She is known for creating large-scale collages from painted felt and other materials applied directly to one or more walls.
Her wall assemblages often comprise of silhouettes of figures, objects, and architectural structures, are narrative and sometimes surreal, layered with philosophical references to identity, feminism, psychology, literature, Australian culture and more.
Smart graduated from the South Australian School of Art, Adelaide, and earned an MFA at the Victorian College of the Arts, Melbourne.
She was also the first female artist to be elected a trustee of the National Gallery of Victoria.
Bendigo Art Gallery has a long history with Smart, presenting Shadow Farm, a solo exhibition of the artist’s work in 2001 and organised a subsequent tour to various interstate venues.
The gallery also commissioned Smart to create a work for the exhibition Your Move: Australian Artists Play Chess in 2010.
This exhibition included works by Australian artists working across a diverse range of media all responding to the game of chess.

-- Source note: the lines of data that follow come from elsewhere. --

First-principles data

When Cd5ZnSe3Te3 (P3m1) is calculated with PBEsol, the volume per atom is 30 Å^3/atom.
{"formula": "D019 YMg3", "sg": "P6_3/mmc", "xc": "N12-SX", "density of states within about 0.2 eV of the Fermi energy [states/eV per atom]": 0.575}
{"formula": "Au1 Ca1 P1", "sg": "P6_3/mmc", "xc": "GGA-PBEsol", "E_f [eV per atom]": -0.93}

GFN1-xTB (tight binding) run on monoclinic In4AlGaN6 [Pm], +2% [100] uniaxial strain (remark: without LO-TO splitting) finished: highest-frequency Γ mode without LO–TO splitting = 480 cm-1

DFT results

C2H5(a) → CH3(a) + CH2(a) on the platinum (111) surface was studied in harmonic transition-state theory on RPBE//rev-vdW-DF2, where its log10 of the forward rate constant in s⁻¹ at 200 °C equals -5.7, its log10 of the forward rate constant in s⁻¹ at 300 °C equals -2.4, its log10 of the forward rate constant in s⁻¹ at 400 °C equals -0.1 and its common logarithm of the rate constant of the back reaction in s⁻¹ per site, at 300 °C and unit coverages equals 0.0.

Within harmonic transition-state theory on rev-vdW-DF2, dissociation of adsorbed BHOC(CH3)(CHC(CH3)(O)) into adsorbed BOC(CH3)(CHC(CH3)(O)) and an adsorbed H atom on the (321) surface of Mo (remark: this method missed its lab check on barriers) is found to have a log10 of the forward rate constant in s⁻¹ at 200 °C of 11.8, a log10 of the forward rate constant in s⁻¹ at 300 °C of 12.1, a log10 of the forward rate constant in s⁻¹ at 400 °C of 12.3 and a common logarithm of the rate constant of the back reaction in s⁻¹ per site, at 300 °C and unit coverages of 9.9.

the reaction CH3OH* → CH3* + OH* on Ir(111) was studied in harmonic transition-state theory on r²SCAN+rVV10//rev-vdW-DF2 (remark: the same calculation in rev-vdW-DF2 missed its lab check on barriers), where its log10 of the forward rate constant in s⁻¹ at 200 °C equals -10.3, its log10 of the forward rate constant in s⁻¹ at 300 °C equals -6.2, its log10 of the forward rate constant in s⁻¹ at 400 °C equals -3.2, its common logarithm of the rate constant of the back reaction in s⁻¹ per site, at 300 °C and unit coverages equals -7.9 and its log10 of the reactive uptake coefficient per gas-surface collision at T = 300 °C equals -15.1.

the elementary step CC(O)O* + * → CO2* + C* on Cu(111) was studied in harmonic transition-state theory on optB88-vdW//rev-vdW-DF2 (remark: the same calculation in rev-vdW-DF2 missed its lab check on barriers), where its log10 of the forward rate constant in s⁻¹ at 200 °C equals 5.7, its log10 of the forward rate constant in s⁻¹ at 300 °C equals 7.1, its log10 of the forward rate constant in s⁻¹ at 400 °C equals 8.1 and its common logarithm of the rate constant of the back reaction in s⁻¹ per site, at 300 °C and unit coverages equals 8.6.

the elementary step ScCl3* + AlH2* → AlH2Cl* + ScCl2* on Al/Sc-terminated Al3Sc(111) was studied in harmonic transition-state theory on r²SCAN+rVV10//rev-vdW-DF2 (remark: the same calculation in rev-vdW-DF2 missed its lab check on barriers; the saddle is only one stage's, and another may be higher; DFT didn't follow the whole path), where its lg(kf/s⁻¹) at 200 °C, site-normalised, unit coverages equals 3.0, its lg(kf/s⁻¹) at 300 °C, site-normalised, unit coverages equals 4.8, its lg(kf/s⁻¹) at 400 °C, site-normalised, unit coverages equals 6.1 and its common logarithm of the rate constant of the back reaction in s⁻¹ per site, at 300 °C and unit coverages equals 13.1.

Within harmonic transition-state theory on r²SCAN+rVV10//rev-vdW-DF2, the elementary step TaI5(ads) + H(ads) → TaI4(ads) + HI(ads) on the Si-terminated (10-12) surface of TaSi2 (remark: the same calculation in rev-vdW-DF2 missed its lab check on barriers; the barrier may be far too high, as the path may not begin at the reactant's lowest pose; only an estimate, as no saddle converged) is found to have a lg(kf/s⁻¹) at 200 °C, site-normalised, unit coverages of -12.8, a lg(kf/s⁻¹) at 300 °C, site-normalised, unit coverages of -8.1, a lg(kf/s⁻¹) at 400 °C, site-normalised, unit coverages of -4.9 and a common logarithm of the rate constant of the back reaction in s⁻¹ per site, at 300 °C and unit coverages of -6.2.

the reaction H2* + Br* → HBr* + H* on Si-terminated tetragonal MoSi2(112) was studied in harmonic transition-state theory on r²SCAN+rVV10//rev-vdW-DF2 (remark: the same calculation in rev-vdW-DF2 missed its lab check on barriers), where its lg(kf/s⁻¹) at 200 °C, site-normalised, unit coverages equals -0.5, its lg(kf/s⁻¹) at 300 °C, site-normalised, unit coverages equals 1.2, its lg(kf/s⁻¹) at 400 °C, site-normalised, unit coverages equals 2.3 and its common logarithm of the rate constant of the back reaction in s⁻¹ per site, at 300 °C and unit coverages equals 10.5.

Within harmonic transition-state theory on rev-vdW-DF2, cyclo[CH(CH2CH3)CH2CH2CH2CH2CH2]* → cyclo[C(CH2CH3)CH2CH2CH2CH2CH2]* + H* on Ru(10-15) (remark: this method missed its lab check on barriers) is found to have a log10 of the forward rate constant in s⁻¹ at 200 °C of 7.7, a log10 of the forward rate constant in s⁻¹ at 300 °C of 8.5, a log10 of the forward rate constant in s⁻¹ at 400 °C of 9.1, a common logarithm of the rate constant of the back reaction in s⁻¹ per site, at 300 °C and unit coverages of 5.3 and a log10 of the reactive uptake coefficient per gas-surface collision at T = 300 °C of 0.0.

Within harmonic transition-state theory on RPBE//rev-vdW-DF2, SiH3Cl* dissociation to SiH2Cl* + H* at the (110) surface of tungsten (remark: it probably has a faster way to split) is found to have a log10 of the forward rate constant in s⁻¹ at 200 °C of 12.8, a log10 of the forward rate constant in s⁻¹ at 300 °C of 12.9, a log10 of the forward rate constant in s⁻¹ at 400 °C of 12.9, a common logarithm of the rate constant of the back reaction in s⁻¹ per site, at 300 °C and unit coverages of 9.3 and a log10 of the reactive uptake coefficient per gas-surface collision at T = 300 °C of 0.0.

Within harmonic transition-state theory on rev-vdW-DF2, the elementary step CCHCHCHC* + * → CHCHCHC* + C* on Rh(111) (remark: this method missed its lab check on barriers) is found to have a log10 of the forward rate constant in s⁻¹ at 200 °C of -4.7, a log10 of the forward rate constant in s⁻¹ at 300 °C of -1.6, a log10 of the forward rate constant in s⁻¹ at 400 °C of 0.5 and a common logarithm of the rate constant of the back reaction in s⁻¹ per site, at 300 °C and unit coverages of 3.0.

Within harmonic transition-state theory on optB88-vdW//rev-vdW-DF2, the elementary step MoO(NH2)Cl4* → MoO(NH)Cl4* + H* on β-Mo2N(001) (Mo/N termination) (remark: the same calculation in rev-vdW-DF2 missed its lab check on barriers) is found to have a log10 of the forward rate constant in s⁻¹ at 200 °C of 2.0, a log10 of the forward rate constant in s⁻¹ at 300 °C of 3.9, a log10 of the forward rate constant in s⁻¹ at 400 °C of 5.3 and a common logarithm of the rate constant of the back reaction in s⁻¹ per site, at 300 °C and unit coverages of 3.8.

AlBrI* → AlI* + Br* on the Al-terminated Al3Ta(110) surface was studied in harmonic transition-state theory on optB88-vdW//rev-vdW-DF2 (remark: the same calculation in rev-vdW-DF2 missed its lab check on barriers), where its log10 of the forward rate constant in s⁻¹ at 200 °C equals 8.0, its log10 of the forward rate constant in s⁻¹ at 300 °C equals 8.7 and its log10 of the forward rate constant in s⁻¹ at 400 °C equals 9.3.

HF* dissociation to F* and H* on the Ni/Si-terminated NiSi(111) surface was studied in harmonic transition-state theory on rev-vdW-DF2 (remark: this method missed its lab check on barriers), where its log10 of the forward rate constant in s⁻¹ at 200 °C equals 10.1, its log10 of the forward rate constant in s⁻¹ at 300 °C equals 10.2, its log10 of the forward rate constant in s⁻¹ at 400 °C equals 10.4, its common logarithm of the rate constant of the back reaction in s⁻¹ per site, at 300 °C and unit coverages equals -7.2 and its log10 of the reactive uptake coefficient per gas-surface collision at T = 300 °C equals -1.7.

Sally Smart is one of Australia's most significant contemporary artists.
- Tansy Curtin
Phantom (limb) Tree was exhibited in Decoy Nest, Postmasters Gallery, New York, in September 2008.
This multi-layered work is a collage of textile, paint and other mixed media pinned directly to the wall.
Tree branches and human limbs are intertwined alluding to notions of memory, loss and regrowth.
Smart says: “This series of work has developed from my long-term interest in representations of the tree, with reference to contemporary and historical models, namely the tree house, family tree, tree of life and the tree of knowledge.
“Most recently my thinking has been organised around literal and metaphorical iconography of the tree and pressing ecological concerns with a tree as a symbolic stand-in for nature … In thinking about the idea of a decoy (masking, camouflage and metamorphosis) I began to draw connections to my art practice, in the strategies I used in conveying and creating meaning. [in this work] dissected parts are examined and reconstructions are made for explanations.
“Inevitably the conclusion is like a puzzle-picture: a maze of fugitive parts; tree parts become human parts, and body parts become abstract.”